Unlike all the others, this time it’s not a spelling mistake I am attempting to be puny, let me explain.
Last week I was facilitating a discussion based on how to build ‘consumer grade’ IT. One of the participants said that it was too expensive to even contemplate building analytics into the day to day operation of their organisation. Well, I challenged, how do all these start up internet organisations build their businesses on real-time analytical processing, no one has ever accused a start up of having deep pockets?
For the past 30+ years the realm of data management and data processing has been cantered on relational databases. The organisation once named ‘Relational Software, Inc.’ reigned supreme as the enterprise database as it perfected the architecture to allow a ‘single streamed’ approach to managing data.
Don’t shout, by single streamed I mean to convey the idea of data which is guaranteed consistent, at all points in time. This is a mandatory requirement when dealing with the traditional structured data of business applications like accounts. The stereotypical bank account… where there must be no possibility of timing or sequence delays which would result in ‘incorrect’ balances.
Now why is this approach limiting the applicability of this technology to the ‘big data’ world? Well firstly the architecture does not scale, both size and performance due to the tight-locking architecture. Hence my pun, attempting to use this model for very large, and non structured datasets is going to rein in your results.

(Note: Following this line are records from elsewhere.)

First-principles data

| crystal | case | functional | remark | result |
|---|---|---|---|---|
| the gas-phase reaction BH2(tBu) → BH2 + tBu | - | PBE0-D3(BJ) | not checked against measurements | bond dissociation enthalpy at 298 K 383.6 kJ/mol; reaction entropy at 298 K and 1 bar 173 J/(mol K) |
| gas-phase reaction TaCl4(OiPr) → TaCl3(OiPr) + Cl | - | ωB97M(2)//PBE0-D3(BJ) | - | bond dissociation enthalpy at 298 K 381.9 kJ/mol |
| gas-phase reaction PCl5 → PCl4 + Cl | - | PBE0-D3(BJ) | - | bond dissociation enthalpy at 298 K 226.0 kJ/mol; reaction entropy at 298 K and 1 bar 163 J/(mol K) |
| gas-phase reaction TiMe(NMe2)3 → Ti(NMe2)3 + Me | - | PBE0-D3(BJ) | - | bond dissociation enthalpy at 298 K 262.9 kJ/mol; reaction entropy at 298 K and 1 bar 157 J/(mol K) |
| gas-phase reaction B(NCO)3 → B(NCO)2 + NCO | - | ωB97M-V//PBE0-D3(BJ) | not checked against measurements | bond dissociation enthalpy at 298 K 553.6 kJ/mol; Gibbs energy of reaction at 298 K and 1 bar 502 kJ/mol; Gibbs energy of reaction at 500 K and 1 bar 464 kJ/mol; Gibbs energy of reaction at 700 K and 1 bar 427 kJ/mol |
| the gas-phase reaction Pt(CO)3(PMe3) → Pt(CO)2(PMe3) + CO | - | CCSD(T)//PBE0-D3(BJ) | not checked against measurements | bond dissociation enthalpy at 298 K 57.9 kJ/mol |
| the gas-phase reaction Sn(CF3)Cl3 → Sn(CF3)Cl2 + Cl | - | r2SCAN-D4//PBE0-D3(BJ) | - | bond dissociation enthalpy at 298 K 345.1 kJ/mol |
| the gas-phase reaction GaMe2Br → GaMe2 + Br | - | ωB97M(2)//PBE0-D3(BJ) | not checked against measurements | bond dissociation enthalpy at 298 K 402.5 kJ/mol |
| gas-phase reaction CoEt(CO)4 → Co(CO)4 + Et | - | CCSD(T)//PBE0-D3(BJ) | a large T1 diagnostic | bond dissociation enthalpy at 298 K 180.7 kJ/mol |
| gas-phase reaction PMe2(OEt) → PMe2 + OEt | - | ωB97M-V//PBE0-D3(BJ) | not checked against measurements | bond dissociation enthalpy at 298 K 353.3 kJ/mol; Gibbs energy of reaction at 298 K and 1 bar 297 kJ/mol; Gibbs energy of reaction at 500 K and 1 bar 257 kJ/mol; Gibbs energy of reaction at 700 K and 1 bar 218 kJ/mol |
| gas-phase reaction Si2Cl6 → Si(SiCl3)Cl2 + Cl | - | r2SCAN-D4//PBE0-D3(BJ) | - | bond dissociation enthalpy at 298 K 436.2 kJ/mol |
| gas-phase reaction RhF → Rh + F | - | PBE0-D3(BJ) | not checked against measurements; spin-orbit coupling is treated only roughly; a ground state's spin is unsure | bond dissociation enthalpy at 298 K 405.8 kJ/mol; reaction entropy at 298 K and 1 bar 100 J/(mol K) |
| the gas-phase reaction HfEt3 → HfEt2 + Et | - | ωB97M-V//PBE0-D3(BJ) | not checked against measurements | bond dissociation enthalpy at 298 K 269.9 kJ/mol; Gibbs energy of reaction at 298 K and 1 bar 218 kJ/mol; Gibbs energy of reaction at 500 K and 1 bar 180 kJ/mol; Gibbs energy of reaction at 700 K and 1 bar 143 kJ/mol |
| the gas-phase reaction InBr3(C2H4) → InBr3 + C2H4 | - | PBE0-D3(BJ) | this method missed its lab check | bond dissociation enthalpy at 298 K 48.2 kJ/mol; reaction entropy at 298 K and 1 bar 127 J/(mol K) |
| the gas-phase reaction Y(NH2)3 → Y(NH2)2 + NH2 | - | ωB97M-V//PBE0-D3(BJ) | not checked against measurements | bond dissociation enthalpy at 298 K 414.5 kJ/mol; Gibbs energy of reaction at 298 K and 1 bar 366 kJ/mol; Gibbs energy of reaction at 500 K and 1 bar 332 kJ/mol; Gibbs energy of reaction at 700 K and 1 bar 299 kJ/mol |
| gas-phase reaction CrO2(OEt)2 → CrO2(OEt) + OEt | - | ωB97M(2)//PBE0-D3(BJ) | not checked against measurements | bond dissociation enthalpy at 298 K 349.8 kJ/mol |
| the gas-phase reaction AlMe(NH2)2 → AlMe(NH2) + NH2 | - | ωB97M(2)//PBE0-D3(BJ) | not checked against measurements | bond dissociation enthalpy at 298 K 454.4 kJ/mol |
| gas-phase reaction TaCl4(NMe2) → TaCl4 + NMe2 | - | CCSD(T)//PBE0-D3(BJ) | not checked against measurements | bond dissociation enthalpy at 298 K 317.3 kJ/mol |
| gas-phase reaction NbCl4Br → NbCl4 + Br | - | ωB97M-V//PBE0-D3(BJ) | not checked against measurements | bond dissociation enthalpy at 298 K 190.7 kJ/mol; Gibbs energy of reaction at 298 K and 1 bar 149 kJ/mol; Gibbs energy of reaction at 500 K and 1 bar 121 kJ/mol; Gibbs energy of reaction at 700 K and 1 bar 93 kJ/mol |
| gas-phase reaction SiF3(NEt2) → SiF3 + NEt2 | - | ωB97M(2)//PBE0-D3(BJ) | not checked against measurements | bond dissociation enthalpy at 298 K 441.3 kJ/mol |
| gas-phase reaction Sn(OtBu)2 → Sn(OtBu) + OtBu | - | ωB97M-V//PBE0-D3(BJ) | not checked against measurements | bond dissociation enthalpy at 298 K 344.4 kJ/mol; Gibbs energy of reaction at 298 K and 1 bar 289 kJ/mol; Gibbs energy of reaction at 500 K and 1 bar 248 kJ/mol; Gibbs energy of reaction at 700 K and 1 bar 207 kJ/mol |
| gas-phase reaction Zr(SiH3)(OMe)3 → Zr(OMe)3 + SiH3 | - | ωB97M(2)//PBE0-D3(BJ) | not checked against measurements | bond dissociation enthalpy at 298 K 257.5 kJ/mol |
| the gas-phase reaction Ge(allyl)2 → Ge(allyl) + allyl | - | r2SCAN-D4//PBE0-D3(BJ) | not checked against measurements | bond dissociation enthalpy at 298 K 176.3 kJ/mol |
| gas-phase reaction Fe(vtms)(CO)4 → Fe(vtms)(CO)3 + CO | vtms: vinyltrimethylsilane | ωB97M-V//PBE0-D3(BJ) | this method missed its lab check; a ground state's spin is unsure | bond dissociation enthalpy at 298 K 113.0 kJ/mol; Gibbs energy of reaction at 298 K and 1 bar 68 kJ/mol; Gibbs energy of reaction at 500 K and 1 bar 37 kJ/mol; Gibbs energy of reaction at 700 K and 1 bar 6 kJ/mol |
| gas-phase reaction PMe2(OSiMe3) → PMe2 + OSiMe3 | - | ωB97M-V//PBE0-D3(BJ) | not checked against measurements | bond dissociation enthalpy at 298 K 421.2 kJ/mol; Gibbs energy of reaction at 298 K and 1 bar 366 kJ/mol; Gibbs energy of reaction at 500 K and 1 bar 326 kJ/mol; Gibbs energy of reaction at 700 K and 1 bar 287 kJ/mol |
| the gas-phase reaction Li(nacnac) → Li + nacnac | nacnac: N,N'-dimethyl-2,4-pentanediiminato | PBE0-D3(BJ) | not checked against measurements | bond dissociation enthalpy at 298 K 381.2 kJ/mol; reaction entropy at 298 K and 1 bar 150 J/(mol K) |
| the gas-phase reaction Bi(tBu)3 → Bi(tBu)2 + tBu | - | r2SCAN-D4//PBE0-D3(BJ) | not checked against measurements | bond dissociation enthalpy at 298 K 139.7 kJ/mol |
| the gas-phase reaction Hf(NMe2)3(NEt2) → Hf(NMe2)3 + NEt2 | - | r2SCAN-D4//PBE0-D3(BJ) | not checked against measurements | bond dissociation enthalpy at 298 K 361.4 kJ/mol |
| gas-phase reaction Ga(triaz)3 → Ga(triaz)2 + triaz | triaz: 1,3-diisopropyltriazenido | PBE0-D3(BJ) | not checked against measurements | bond dissociation enthalpy at 298 K 340.0 kJ/mol; reaction entropy at 298 K and 1 bar 246 J/(mol K) |
| the gas-phase reaction Ir(C5Me5)(cod) → Ir(C5Me5) + cod | cod: 1,5-cyclooctadiene | ωB97M-V//PBE0-D3(BJ) | not checked against measurements | bond dissociation enthalpy at 298 K 492.4 kJ/mol; Gibbs energy of reaction at 298 K and 1 bar 421 kJ/mol; Gibbs energy of reaction at 500 K and 1 bar 372 kJ/mol; Gibbs energy of reaction at 700 K and 1 bar 324 kJ/mol |
| the gas-phase reaction TiF2(OH)2 → TiF2(OH) + OH | - | CCSD(T)//PBE0-D3(BJ) | not checked against measurements | bond dissociation enthalpy at 298 K 442.8 kJ/mol |
| the gas-phase reaction AlF2 → AlF + F | - | PBE0-D3(BJ) | not checked against measurements | bond dissociation enthalpy at 298 K 437.4 kJ/mol; reaction entropy at 298 K and 1 bar 108 J/(mol K) |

So what’s the alternative? Well it’s the idea of multi-threaded where jobs are split up and executed at the same time, and to make it scalable a concept of loose-locking is used. Here at any single point in time you can’t guarantee consistency, however over time you can. That is a hard concept to get your head around at first. Think about 100 people in a room and you tell one person some news, and ask them to pass it on to other people and ask those to people to pass it on as well. Shortly after you start this process there are a lot of people who haven’t heard the news, but then a little while later everyone has. Same thing here!
So this is one area that Big Data technologies dramatically differ to ‘traditional’. Remember no judgement here it’s a matter of horses for courses! But in Big Data you have to release the reins completely!